Even Kris Jenner was surprised by this move: Kim Kardashian is taking her advocacy for criminal justice reform to the next level.
In a new interview with Vogue, she revealed that she’s studying to be a lawyer, and last summer started a four-year apprenticeship with a law firm in San Francisco so that she can take the bar exam in 2022.
Kardashian said that she was inspired to study the law after getting involved in the fight to free Alice Marie Johnson from prison.
“The White House called me to advise to help change the system of clemency, and I’m sitting in the Roosevelt Room with, like, a judge who had sentenced criminals and a lot of really powerful people and I just sat there, like, Oh, s—. I need to know more,” she told Vogue.
Though Kim didn’t graduate college, California is one of the four states in the country where you can take the bar exam without having finished college first. The alternative path involves “reading the law,” or being an apprentice for a practicing lawyer or judge — which she has been doing since July with weekly trips to San Francisco.
At the time of the interview, Kim was also working with two mentor attorneys, Jessica Jackson and Erin Haney, to study the law.
“First year of law school, you have to cover three subjects: criminal law, torts, and contracts,” she told Vogue. “To me, torts is the most confusing, contracts the most boring, and crim law I can do in my sleep. Took my first test, I got a 100. Super easy for me. The reading is what really gets me. It’s so time-consuming. The concepts I grasp in two seconds.”

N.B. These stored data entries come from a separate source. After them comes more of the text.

Output of a DFT surrogate for real and hypothetical materials

ML-r2SCAN+U and HSE06 gives BaMnMo2O8 [R-3, #148] an ε(0) of 10.7.
ML-r2SCANh gives HgAc2O4 [C2/m, #12] an ε(0) of 12.3.
ML-r2SCAN with HSE06 band edges gives the Mg_{Al} defect in Al4Y2Sr6O15 [C2, #5] (growth conditions giving the lowest defect formation energy) (remark: further charges may be stable) a midgap formation energy of 0.17 eV.
an ML model of a learned potential gives amorphous As37Ge10Sb53 a mass density (ρ) of 5.55 g/cm3.
ML-DFT-PBEsol gives Pt3Ni5 [Cmmm, #65] a shear elastic modulus of 102 GPa.
ML-r2SCAN, without spin-orbit coupling, averaged at 300 K, over all directions gives Zn4CsAs3 [P4/mmm, #123] an avg. mh* of 0.57 mₑ.
ML-DFT-r2SCAN gives amorphous Si61Ba26B13 oxide (remark: a learned potential made the glass) a static relative permittivity εr of 7.17.
ML-HSE06+SOC predicts that the junction between CdS and In0.5625Al0.4375P, pseudomorphic on InP(001) (remark: this method failed a lab check) has a conduction band offset Ec(In0.5625Al0.4375P) − Ec(CdS) of 0.69 eV.
ML-r2SCAN+rVV10 predicts that BaHgSiS4 [Ama2] has a compression modulus of 37.4 GPa.
an ML model of a dielectric-dependent hybrid+SOC gives the junction between β-In0.25Ga1.75O3 and β-Al1.25In0.25Ga0.5O3, pseudomorphic on β-Al1.25In0.25Ga0.5O3(010) (remark: this method failed a lab check) a valence band offset Ev(β-In0.25Ga1.75O3) − Ev(β-Al1.25In0.25Ga0.5O3) of 0.13 eV.
ML-r2SCAN+rVV10 gives a (101)-oriented surface of NdPrKCsBr8 [P4/nbm, #125] a γ_surf of 0.26 J m-2.
ML-DFT-r2SCAN predicts that Be6Pt2Si [Cm, #8] has a heat of formation of -0.42 eV/atom.
ML-RPBE gives the (0001) surface of TiV3Te8 [R-3m] a RPBE ΔE_ads(*N) of 1.55 eV.
ML-DFT-r2SCAN predicts that IrOs3GeSi3 [R-3, #148] has a shear elastic modulus of 92 GPa.
ML-r2SCAN with HSE06's shift predicts that amorphous 60.7HfO2-27ZrO2-7.3Lu2O3-5.1P2O5 (mol%) (remark: a learned potential made the glass; this method failed a lab check) has a predicted Tauc-plot optical bandgap of 5.37 eV.
ML-DFT-r2SCAN gives the (111) surface of Rh5GaSi [P4/mmm] a vacuum work function of 4.81 eV.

* CsSi3P2 in Fdd2, Si on Cs's site: ML-DD-RSH-CAM (remark: further charges may be stable) (0/+) CTL above the VBM 0.95 eV
* Cd₅SeS₄ in R3m, fluorine dopant on a selenium site: ML-HSE06 (remark: further charges may be stable) (0/+) CTL above the VBM 1.67 eV
* ferroelectric orthorhombic ZrO₂, niobium dopant on a zirconium site: ML-r2SCAN with HSE06 band edges (remark: further charges may be stable) (0/+) CTL above the VBM 3.77 eV
* Al₄GaP₅ in Imm2, silver dopant on an aluminum site: ML-HSE06 (remark: further charges may be stable) (0/+) CTL above the VBM 0.18 eV
* Y8MnNi8Bi7 in F-43m, Ni on Mn's site: ML-r2SCAN with HSE06 band edges (remark: further charges may be stable) (0/+) CTL above the VBM 0.13 eV
* MgHg2Se3 in Imm2, P on Se's site: ML-HSE06 (remark: further charges may be stable) (0/+) CTL above the VBM 0.25 eV
* CdBi₂Se₄ in R3̄m, arsenic dopant on a selenium site: ML-HSE06 (remark: further charges may be stable) (0/+) CTL above the VBM 0.11 eV
* GePS in C222₁, germanium vacancy defect: ML-HSE06 (remark: further charges may be stable) (0/+) CTL above the VBM 0.45 eV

Formula, Symmetry, Method, Remark, Minimum lattice thermal conductivity [W/(m K)]
Ca₄Ni₂Zn₃, P2/m, ML-r2SCAN meta-GGA, "probably metallic, and in good metals electrons carry most of the heat", 0.618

Q: What does ML-r2SCAN+rVV10 give for Pnma YF3(010) on Pm-3m SrTiO3(110) (remark: this method failed a lab check)?
A: The work of separation (WoS) is 1.2 J/m².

# Output of a DFT surrogate for real and hypothetical materials (not calculations)

With ML-r2SCAN meta-GGA, we obtain for the (111) surface of ReRhP [Pnma] a work function Φ of 4.74 eV. With ML-r2SCAN meta-GGA, we obtain for Nb₃Al₂InCuRh [Amm2] an intrinsic resistivity at 300 K of 62 micro-ohm cm. Calculations on strontium thorium oxide (Sr₆ThO₈) [Fm-3m] with ML-r2SCAN meta-GGA yield a κL (avg., isotopically pure, 300 K, r2SCAN-BTE) of 3.8 W m⁻¹ K⁻¹. With ML-HSE06+SOC, we obtain for the junction between In₀.₅Ga₀.₅Sb and In₀.₆₂₅Ga₀.₃₇₅As₀.₆₈₇₅Sb₀.₃₁₂₅ grown on In₀.₃₇₅Al₀.₆₂₅Sb(001) (remark: this method failed a lab check) an Ev(In₀.₅Ga₀.₅Sb) - Ev(In₀.₆₂₅Ga₀.₃₇₅As₀.₆₈₇₅Sb₀.₃₁₂₅) of 0.13 eV. Calculations on a neutral O vacancy in TlPaVO5 [C2/c] (O-rich) with ML-HSE06 hybrid DFT yield a ΔEf of 4.97 eV. With ML-r²SCAN+rVV10, we obtain for the (2 0 -1) facet of copper mercury zirconium telluride (CuHgZrTe₃) [C2/m] a work function Φ of 4.69 eV. Calculations on Cs₂ReI₄Cl₂ [C2/m] with ML-r²SCAN+rVV10 yield a ΔEf of -1.16 eV/atom. With ML-r²SCAN with hybrid band edges, we obtain for a-Nd₀.₉B₀.₁O₁.₅/4H-SiC (remark: a learned potential made the glass; this method failed a lab check; 4f levels left out) a conduction band offset (Nd₀.₉B₀.₁O₁.₅ relative to 4H-SiC) of -0.01 eV. Calculations on a MoB/Si(111) Schottky contact with ML-r²SCAN with HSE06 band edges (remark: this method failed a lab check) yield an n-type barrier height of 0.59 eV. With ML-r2SCAN meta-GGA, we obtain for a ZrPd₃/c-BN(001) Schottky contact an areal energy density of the interface of 4.20 J m⁻². Calculations on MnAsTe₄ [P2/m] with ML-r²SCAN+rVV10 yield a plasma energy of 3.31 eV. With ML-HSE06+SOC, we obtain for In0.9375Ga0.0625As/In0.75Al0.25As on InP(001) (remark: this method failed a lab check) an Ev(In₀.₉₃₇₅Ga₀.₀₆₂₅As) - Ev(In₀.₇₅Al₀.₂₅As) of 0.19 eV.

Her interest in law, she said, actually began at an early age, when she would sneak into her father Robert Kardashian’s office to read through cases.
“My dad had a library, and when you pushed on this wall there was this whole hidden closet room, with all of his O.J. evidence books,” she said. “On weekends I would always snoop and look through. I was really nosy about the forensics.”
According to the interview, Kim will take what’s known as the “baby bar” sometime this summer, administered by the state. If she passes, she’ll be given the go-ahead to continue to study for three more years, and eventually take the bar.
And then, who knows? We might have Kim Kardashian, business mogul and lawyer.